An experimental strontium-based atomic clock is setting new time-keeping records and may further pave the way to replacing the current standard of cesium-based atomic clocks, which are used to calculate the official definition of time.

The National Institute of Standards and Technology (NIST) - the agency responsible for keeping the official time in the US - reports that a new strontium atomic clock has set new records for precision and stability, key metrics in measuring the performance of a clock.

The new clock is 50 percent more precise than the previous record-holder, the NIST reports in the journal Nature.

"Precision refers to how closely the clock approaches the true resonant frequency at which its reference atoms oscillate between two electronic energy levels," the NIST said in a statement. "The new strontium clock is so precise it would neither gain nor lose one second in about 5 billion years, if it could operate that long."

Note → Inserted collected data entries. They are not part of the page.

These notes report only estimates from a machine-learned model of what the named methods would give, not calculations or measurements. Some random noise has been added.

ML-r²SCAN+rVV10 | TaN-terminated ditantalum nitride (-12-11) covered first with S at a coverage of 0.86 ML and then with antimony (0001) (remark: this method has passed no lab check, and failed one on pairs that react) | work of separation after relaxation | 0.4 J/m²
For an interface holding N at 7.8 atoms per nm² between yttrium (0001) and molybdenum mononitride (10-10) (remark: not checked against measurements), we find the ML-DFT-r2SCAN work of separation after relaxation to be 0.8 J/m².
Note on the rhenium (0001)/molybdenum disilicide (001) interface with a sheet density of 2.8e14 Cl atoms per cm² (remark: not checked against measurements): relaxed separation work (lower of the values for leaving the impurity on the film or on the substrate) with ML-DFT-r2SCAN is about 1.1 J/m².
With exchange and correlation described by ML-DFT-HSE06, the E_bind (> 0 is attractive) for neutral defects for a nearest-neighbor Zr_Ge–In_Si pair in zinc-blende Si0.5Ge0.5 (F-43m, #216, ordered alloy) is 0.25 eV.
As for the copper (111)/hafnium germanate (001) junction incorporating an amount of B equivalent to 0.31 ML (remark: this method failed a lab check: a work of adhesion's change between two substrates), the relaxed work of separation with ML-r²SCAN+rVV10 comes out at 1.30 J/m².
The binding energy Eb for neutral pair from neutral constituents (positive means attraction) that ML-DFT-HSE06 assigns to Mo on Hf's site next to interstitial Ti in monoclinic HfO2 (P21/c) is 5.2 eV.
For the dopant segregation energy of one Mn atom in an interstitial position at the interface between gold (fcc) and silicon (111) (remark: an idealized interface), ML-DFT-r2SCAN yields -1.45 eV.
If ML-DFT-HSE06 is used for Mg on Ti's site next to interstitial Ta in rutile TiO2 (P42/mnm), the resulting pairing energy (energy cost of separating the pair) for neutral defects is 5.6 eV.
ML-DFT-r2SCAN dopant segregation energy (positive if the dopant prefers the semiconductor interior to every interface site) for one Ti atom in an interstitial position located at the silicon (111)/V4As3 (relaxed from COD 1527137) boundary (remark: an idealized interface): -1.9 eV.
[ML-DFT-HSE06] The E_b (isolated defects minus complex) for neutral pair from neutral constituents for an aluminum interstitial paired with a boron interstitial in α-quartz GeO₂ (P3₁21, no. 152) is about 0.76 eV.
Next is antimony (0001) on ditantalum silicide (101) with F at a dose of 1.1e15 cm^-2 between them (remark: not checked against measurements), where ML-DFT-r2SCAN puts the interfacial work of separation (both surfaces relaxed, impurity retained by the one that binds it more strongly) at 0.3 J/m².
Going by ML-DFT-HSE06, the complex binding energy (neutral defects, positive = bound) for Pt on Si's site next to W on Ge's site in zinc-blende SiGe (F-43m, an ordered alloy) should be 1.0 eV.
The ML-r²SCAN+rVV10 result for the work of separation after relaxation of an interface holding 6.3 F atoms per square nanometre between cobalt (0001) and yttrium oxide (110) (remark: this method failed a lab check: a work of adhesion's change between two substrates) is 1.3 J/m².
The table lists the ML-DFT-HSE06 pairing energy (neutral defects, energy released on pairing) for Cl(Se)-Tiᵢ in zinc-blende ZnSe as 0.30 eV.

These calculated values have been blurred a little, so none is exact.

Approximate r2SCAN lowest energy found relative to the nearest pair (charge +2, 3.15 Å apart) for the Sc_Si-Cl_C complex in 4H-silicon carbide: about 0.58 eV.
With approximate r2SCAN, the transition level above valence band (0/-1) for the Si_As-Mg_Ga complex in cubic gallium arsenide is -0.27 eV.
The value we adopt for the approximate r2SCAN segregation energy (from the interior of Si) of the Si/Si₀.₇₅Ge₀.₂₅(001) heterojunction with F incorporated interstitially at the interface (areal density 1.66 × 10¹⁴ cm⁻²) (remark: the alloy is an ordered stand-in) is -0.04 eV.
Here the unrelaxed work of separation for crystalline Ta₃HfN₄ on top of amorphous Al₂O₃, with 4.5 O/nm² at the interface (remark: a learned potential made the glass) is given by approximate r2SCAN as about 4.5 J/m².
The hole barrier from the first layer into the second for the interface of β-Al₁.₂₅In₀.₂₅Ga₀.₅O₃ with β-Al₀.₂₅Ga₁.₇₅O₃, coherently strained to (001)-oriented β-Al₁.₂₅In₀.₂₅Ga₀.₅O₃ (remark: this method failed a lab check: barrier for holes), according to approximate dielectric-dependent hybrid+SOC, is -0.3 eV.
The entry for the Te_As-Si_In complex in CuAu-I ordered In₀.₅Ga₀.₅As (chemically ordered alloy) records the approximate HSE06 binding energy (positive if they attract) (between neutral defects) as about -0.28 eV.
According to approximate r2SCAN, the segregation energy (from the interior of GaAs) for Cd substituting for Al or Ga at the Al₀.₂₅Ga₀.₇₅As/GaAs(001) interface (areal density 1.56 × 10¹⁴ cm⁻²) equals about 0.0 eV.
Question: For diffusion of interstitial cobalt in zinc-blende boron arsenide (singly positive, unpaired electrons: 2), what is the migration barrier (in all three dimensions) in approximate HSE06? Answer: about 1.70 eV.
System: the interface of AlAs₀.₁₈₇₅Sb₀.₈₁₂₅ with InAs, coherently strained to (001)-oriented InAs; functional: approximate HSE06+SOC; electron barrier from the first layer into the second: -1.4 eV.
We report the approximate r2SCAN+rVV10 with HSE06 band edges conduction offset (film less substrate) for a hexagonal SrIn₂P₂(101̄0)/cubic SrZrO₃(110) heterostructure as 0.4 eV.
In the case of Ag solute in Ta at 400 K, the segregation energy at the deepest site from approximate r2SCAN is -0.28 eV.
For the AlAs/GaAs(001) heterostructure with an interfacial As atom replaced by Te (areal density 1.56 × 10¹⁴ cm⁻²), the segregation energy (from the interior of GaAs) expected from approximate HSE06 is about 0.0 eV.
Our approximate r2SCAN estimate of the transition level above valence band (+1/0) for the Ca_Al-Be_Al complex in 2H-aluminum nitride (remark: the host may rearrange around Be_Al–Ca_Al(+1)) is 0.62 eV.
The entry for B on N's site next to a vacancy of N in h-BN (P63/mmc) records the approximate HSE06 binding energy (positive if they attract) (between neutral defects) as 1.9 eV.
In this work, the binding energy (positive if they attract) (between neutral defects) for the Na_Zn-Al_Zn complex in zincite (zinc oxide) (remark: a level of Na_Zn may be missing) at the approximate HSE06 level is about 2.7 eV.
When a Σ5(210) copper grain boundary in its second configuration with carbon in interstice 2 and oxygen replacing the host atom at the spacious site is treated with approximate r2SCAN (Ansatz, on a learned potential's structure, coarse mesh), the segregation energy per defect is -0.5 eV.
In the case of the interface of GaAs₀.₃₇₅Sb₀.₆₂₅ with GaAs₀.₅Sb₀.₅, coherently strained to (001)-oriented InP, the electron barrier from the first layer into the second from approximate HSE06+SOC is about -0.08 eV.
Rough figures, taken from calculations and perturbed at random.

The entry for the junction between the In₀.₅Ga₀.₅P layer and the underlying (001)-oriented GaAs records the approximate HSE06 hybrid DFT valence band offset (In0.5Ga0.5P less GaAs) as -0.29 eV.
For carbon occupying Ge or Si lattice sites at the interface of Si₀.₅Ge₀.₅ on (111)-oriented silicon (1.95×10¹⁴ per cm²) (remark: the alloy is an ordered stand-in), the approximate HSE06 hybrid DFT energy relative to the main interface site (in place of Si, in the interior of Si) is about 0.10 eV.
Our approximate r2SCAN meta-GGA estimate of the segregation energy at the deepest site for indium in ruthenium at 400 K is -0.92 eV.
Here the migration barrier (in all three dimensions) for Cl migration by the interstitial mechanism in GaN (P63mc, wurtzite, charge +1) is given by approximate r2SCAN meta-GGA as 1.4 eV.
Result for a pair made of a titanium-on-hafnium substitution and a vacant oxygen site (TiHf–VO) in zircon-type hafnium(IV) silicate, approximate PBE0 level, transition level above valence band (-1/-2): 6.69 eV.
With approximate HSE06 hybrid DFT, the migration barrier (in all three dimensions) for carbon-vacancy-assisted migration of carbon-site indium in diamond-cubic carbon (Fd3̄m, no. 227, 1+ charge state) (remark: At the highest saddle the closed shell isn't the lowest electronic state) is about 11.34 eV.
The table lists the approximate r2SCAN meta-GGA upper bound on the migration barrier (in all three dimensions) for Mnᵢ diffusion in rutile titanium(IV) oxide (P4₂/mnm, no. 136, 3+ charge state, unpaired electrons: 4) as about 1.06 eV.
Question: For Fm-3m DyH2(111) on C2/c YNbO4(22-1) (remark: this method failed a lab check: a barrier's change between two metals on one substrate; 4f levels left out), what is the hole barrier in approximate r2SCAN+rVV10 with HSE06 band edges? Answer: about 4.82 eV.
Entry for selenium occupying Ge or Si lattice sites at the interface of Si₀.₅Ge₀.₅ on (001)-oriented silicon (1.69×10¹⁴ per cm²) (remark: the alloy is an ordered stand-in): approximate HSE06 hybrid DFT partition energy (inside Si0.5Ge0.5 less inside Si) = 0.03 eV.
If you need the binding energy (positive if they attract) (Ga_Si(-1) + Ga_Si(-1) + 2 h⁺ → Ga_Si–Ga_Si(0)) for a pair made of a gallium-on-silicon substitution and a gallium-on-silicon substitution (GaSi–GaSi) in zinc-blende Si₀.₅Ge₀.₅ (F4̄3m, no. 216, an ordered alloy), approximate HSE06 hybrid DFT gives about -0.22 eV.
What does approximate r2SCAN meta-GGA give for the free energy of segregation to grain boundaries of nickel in rhodium at 450 K? -0.2 eV.
Estimates for ideal, clean interfaces

[ML-estimated r2SCAN+rVV10] Heusler Co2FeSi(110)/cubic CoSi2(110) interface: work of separation = 4 J/m²
[ML-estimated r2SCAN+rVV10] cubic ErSb(100)/tetragonal CuAl2(110) interface: work of separation = 1.4 J/m²
[ML-estimated r2SCAN+rVV10] cubic SrO(100)/antiperovskite K3AuO(100) interface: work of separation = 0.4 J/m²
[ML-estimated r2SCAN+rVV10] I4/mcm Nb5Si3(100) on Fm-3m Pt(100): work of separation = 5.7 J/m²
[ML-estimated r2SCAN+rVV10] hexagonal Ru(10-10)/orthorhombic BaI2(001) interface (remark: this method failed a lab check: work of separation): work of separation = 1.2 J/m²
[ML-estimated r2SCAN+rVV10] Im-3m Mo(110) on Immm LiC(011) (remark: this method failed a lab check: work of separation): work of separation = 2.1 J/m²
[ML-estimated r2SCAN+rVV10] bcc W(100)/γ-Li3PO4(100) interface (remark: this method failed a lab check: work of separation): work of separation = 0.9 J/m²
[ML-estimated r2SCAN+rVV10] CsCl-type TmTl(100)/hexagonal Sr(10-11) interface: work of separation = 1.7 J/m²
[ML-estimated r2SCAN+rVV10] P4/mbm Nb3Si2(100) on I4/mcm Nb5Si3(110): work of separation = 4.2 J/m²
[ML-estimated r2SCAN+rVV10] hexagonal Hf5Al3N(10-11)/rhombohedral RbErO2(10-14) interface (remark: this method failed a lab check: work of separation): work of separation = 1.6 J/m²
[ML-estimated r2SCAN+rVV10] cubic GaP(100)/β-Lu2Si2O7(110) interface: work of separation = 1 J/m²
[ML-estimated r2SCAN+rVV10] TiSi2(010) (Fddd)/wurtzite-derived Mg2PN3(100) interface (remark: this method failed a lab check: work of separation): work of separation = 1.2 J/m²
[ML-estimated r2SCAN+rVV10] cubic LaSb(100)/tetragonal Cr5B3(112) interface: work of separation = 2.4 J/m²
[ML-estimated r2SCAN+rVV10] calcite-structured MgCO3(10−14)–Ba(110) interface (remark: this method failed a lab check: a work of adhesion's change between two substrates): work of separation = 0.7 J/m²
[ML-estimated r2SCAN+rVV10] Pm-3m CoAl(110) on Pnma Co2Si(100): work of separation = 4.1 J/m²
[ML-estimated r2SCAN+rVV10] ruthenium diboride-structured RuB2(110)–Pb(001) interface (remark: this method has passed no lab check, and failed one on pairs that react): work of separation = 1.6 J/m²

We used a machine-learned model to estimate what the named method would give for every value below; these are not calculations or measurements. Some random noise has been added.

Property: pair binding energy; system: the first-neighbour pair formed by Sb on the Si sublattice and a vacant Ge site in SiGe (F-43m) (remark: all defects neutral); ML-estimated HSE06 value: about 1.70 eV.
Checked the ML-estimated HSE06 capture energy (drop in energy on adding one neutral interstitial to the neutral cluster) for the complex formed when an extra Li atom between lattice sites joins the dopant-decorated vacancy AlV in silicon and got 1.4 eV.
For Rh(001) deposited over C at a coverage of 0.17 ML on orthorhombic perovskite-type CaTiO3(100) (remark: not checked against measurements), the relaxed separation energy per unit area expected from ML-estimated r2SCAN is about 0.8 J/m2.
With ML-estimated r2SCAN, the interfacial dopant segregation energy for an interstitial Cr atom at the Si(111) face beneath a layer of Re (hcp) (remark: an idealized interface) is about -2.23 eV.
When a pair of adjacent defects in zinc-blende ZnS comprising Si on the Zn sublattice and a single Hf atom replacing Zn is treated with ML-estimated HSE06, the binding energy (drop in energy from two distant neutral defects to one neutral pair) is about 1.2 eV.
In ML-estimated r2SCAN+rVV10, the relaxed work of adhesion associated with TiN(001) on SrF2(110) (fluorite structure) with 7.8e14 atoms/cm² of P where the two meet (remark: this method failed a lab check: a work of adhesion's change between two substrates) is about 0.42 J/m2.
Evaluating the work of separation (relaxed, with the impurity staying on whichever surface gives the lower energy) for the Sb(0001)/LaPO4(010) (monazite structure) interface after the addition of H at 5.4 atoms per nm² (remark: not checked against measurements) with ML-estimated r2SCAN gives 0.1 J/m².

These calculated values have been blurred a little, so none is exact

HfO2 (space group P21/c), S migration by the interstitial mechanism, monoclinic, charge +2 by approximate DFT-HSE06 -> migration barrier (within the (1 0 0) plane) 2.01 eV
Surrogate-model predictions

surrogate DFT-HSE06 run on baddeleyite-type hafnium oxide, Na_Hf-Ca_Hf (remark: shallow levels aren't counted) finished: E(3-/5-) - E_VBM = 2.47 eV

This is not the first time a cesium-alternative atomic clock has made headlines for record-breaking feats. In August 2013 the NIST reported a pair of Ytterbium atomic clocks set records for being the most stable time-keeping devices ever.

The new strontium clock matches the Ytterbium clock's record-breaking stability, which can be measured as the extent to which each tic of the clock matches the duration of every other tic. It is the first clock to hold world records for both precision and stability since cesium-fountain clocks were introduced in the 1990s.

Currently, the international definition of units of time is established by cesium-based clocks, such as NIST's F1 cesium fountain clock, which is used to keep standard time in the US.

By definition, only cesium clocks are considered accurate. Other experimental clocks operate at optical frequencies much higher than the microwave frequencies used in cesium clocks.

Given the advances in experimental atomic clocks, "the strontium lattice clock and other experimental clocks may someday be chosen as new timekeeping standards by the international community," the NIST said in a statement.